Neither can government. Nor should government try. The decision to run those risks are ours alone.

This is nanny-state-ism intruding into us private citizens’ own affairs far beyond regulation of public company-related investments. Companies are private rather than publicly owned explicitly to get out from under the government’s thumb, and citizens invest here—or would if we could—explicitly to stay out from under the government’s thumb—especially when that thumb operates, according to government, for our own good.

No.

We average Americans do not need government protections from ourselves. We are fully capable of making our own decisions, and we are fully capable of handling, and fully and responsible for, the outcomes of our decisions. We are not wards of the state, much as one of our major political parties is bent on reducing us to that condition.

Who’s in Charge in Arizona?

Arizona citizens will be voting this fall on a ballot measure that would

require legislative approval for any regulation that the state Office of Economic Opportunity projects would impose costs of $500,000 or more over a five-year period. Lawmakers or anyone subject to the proposed rule could request a cost estimate. If lawmakers failed to ratify the rule before the end of the legislative session, the promulgating state agency would have to issue a notice of termination.

That seems entirely reasonable, restricting as it does unelected bureaucrats in unelected “independent” State agencies from acting on their own recognizance to limit citizen activities.

However.

Republicans hold a majority in the Arizona House and Senate and this year passed a bill to require legislative approval for costly regulations.

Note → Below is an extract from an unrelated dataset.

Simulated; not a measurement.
{"formula": "Mg2Rh3Sn", "space_group": "P-3m1", "property": "relaxed structure and formation energy", "method": {"name": "r²SCAN", "program": "dft", "known_error": "On alloys and other crystals with few anions or none in our tests, it missed measured formation enthalpies by 0.05 eV per atom and volumes by 1.5% on average. Its competing phases and elements may have used any of our builds. Put on one zero, their energies agreed within 0.13 meV per atom in nine of ten, but about one magnetic run in fifty ended in another state."}, "notes": ["A learned potential took the relaxation's first steps, and DFT finished it. No distortion of lower symmetry was looked for, except any that an order of spins or orbitals brings, so the crystal may be unstable against one.", "The values with spin–orbit coupling rest on a further run, with no atom moved. All the others leave it out.", "The hull is built from a list of measured and predicted phases of these elements, in the same method. Most of those were relaxed by a learned potential and then loosely by DFT, which in a few left the potential's cell as it was.", "In our tests the cohesive energies of 22 transition metals missed by 0.4 eV per atom on average, and a compound carries its elements' errors in proportion.", "The states at the Fermi level are averaged over about 0.1 eV.", "A label such as Rh1 counts that element's sites, in the structure's order.", "The formation energy is relative to hcp Mg, fcc Rh and grey Sn.", "Our list of phases has no other structure of this formula, so none was compared.", "r²SCAN puts grey tin, the reference for Sn, about 0.1 eV per atom too far below white tin, the metal (against the real difference in Mehl et al., arXiv:2010.07168). So a metal's formation energy can be about 0.1 eV too high for each Sn atom, as our fit to measured intermetallics also finds, with a wide scatter. That changes its energy above the hull only where elemental Sn is a competing phase."], "structure": {"cell": {"a": 4.425, "c": 5.389}, "sites": [["Mg", "2d", "1/3", "2/3", 0.1554], ["Rh", "1a", 0, 0, 0], ["Rh", "2d", "1/3", "2/3", 0.6608], ["Sn", "1b", 0, 0, 0.5]], "relaxed_in": "r²SCAN", "before_relaxation": {"source": "a calculated one from the Open Quantum Materials Database", "space_group": "P-3m1", "cell": {"a": 4.465, "c": 5.444}, "sites": [["Mg", "2d", "1/3", "2/3", 0.1545], ["Rh", "1a", 0, 0, 0], ["Rh", "2d", "1/3", "2/3", 0.6605], ["Sn", "1b", 0, 0, 0.5]]}}, "values": {"formation_energy_eV_per_atom": -0.664, "energy_above_hull_meV_per_atom": 0, "cohesive_energy_eV_per_atom": 4.5, "band_gap_eV": 0.0, "states_at_fermi_level_per_eV_per_atom": 0.23, "unenhanced_sommerfeld_coefficient_mJ_per_K2_per_mol_of_atoms": 0.55, "density_g_per_cm3": 8.65, "volume_Å3_per_atom": 15.23, "magnetic_order": "none", "formation_energy_with_spin_orbit_eV_per_atom": -0.66, "band_gap_with_spin_orbit_eV": 0.0, "states_at_fermi_level_with_spin_orbit_per_eV_per_atom": 0.23, "dimensions_of_bonding": 3, "is_polar": false, "nearest_neighbours_Å": {"Mg–Rh": 2.67, "Rh–Sn": 2.69}, "neighbours": {"Mg": "8 Rh at 2.67 to 2.74 Å, 3 Mg at 3.05 Å and 3 Sn at 3.16 Å", "Rh1": "6 Mg at 2.69 Å, 2 Sn at 2.69 Å and 6 Rh at 3.14 Å", "Rh2": "5 Mg (1 at 2.67, 1 at 2.72 and 3 at 2.74 Å), 3 Sn at 2.70 Å and 6 Rh (3 at 3.09 and 3 at 3.14 Å)", "Sn": "8 Rh (2 at 2.69 and 6 at 2.70 Å) and 6 Mg at 3.16 Å"}, "lowest_mixture_of_other_formulas": [{"formula": "Mg3Rh4Sn", "space_group": "P4/mmm", "share_of_atoms": 0.667, "formation_energy_eV_per_atom": -0.621, "structure_is_from": "OQMD"}, {"formula": "MgRh2Sn", "space_group": "Fm-3m", "share_of_atoms": 0.333, "formation_energy_eV_per_atom": -0.668, "structure_is_from": "the Materials Project"}], "energy_above_that_mixture_meV_per_atom": -27}, "notes_on_the_results": {"notes": ["The relaxed crystal is itself among the listed phases, one from OQMD.", "No lower state came from starting with parallel spins."]}, "run_times": {"relaxation_and_ground_state": ["The learned potential PET-MAD, first guess at the structure, which DFT may not use (6 atoms): 11 s on 4 vCPUs (Intel Xeon).", "r²SCAN single point, 5 runs (6 atoms): from 7 s (5×5×5 k-mesh, spin-polarised) to 11 s (972 k-points) on 4 vCPUs (AMD EPYC), summing to 45 s.", "r²SCAN relaxation (6 atoms, 525 k-points, 5 steps): 12 s on 4 vCPUs (AMD EPYC).", "r²SCAN single point with band energies (6 atoms, 486 k-points, bands at 231 k-points): 13 s on 4 vCPUs (AMD EPYC).", "r²SCAN single point with density of states (6 atoms, 243 k-points, 1,944-point k-mesh for the density of states): 10 s on 4 vCPUs (AMD EPYC).", "r²SCAN+SOC single point with density of states (6 atoms, 243 k-points, 1,944-point k-mesh for the density of states): 16 s on 16 vCPUs (AMD EPYC).", "Together these used 10 vCPU-minutes."]}}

Democratic Governor Katie Hobbs vetoed it, claiming such a check “would create an unnecessary burden on state agencies that would inhibit their ability to carry out duties in a timely manner.”

And

Two Arizona Sierra Club chapters betray what opponents fear when they claim Prop. 315 “undermines the autonomy of state agencies.”

The Sierra Club chapters’ managers have said the quiet part out loud.

This is the Progressive-Democrat and her Leftist…supporters…insisting that the citizenry exist to give government agencies something to do; those agencies aren’t at all beholden to the State’s citizens or their elected representatives.

As the WSJ editors put it in the link above, The issue is who decides—elected officials, or unelected regulators? Or perhaps those regulators favored by Progressive-Democrat politicians?
The Know Betters in Arizona’s governor’s office have answered that plainly. The citizens of Arizona need to apply their answer in a couple of weeks, loudly and clearly.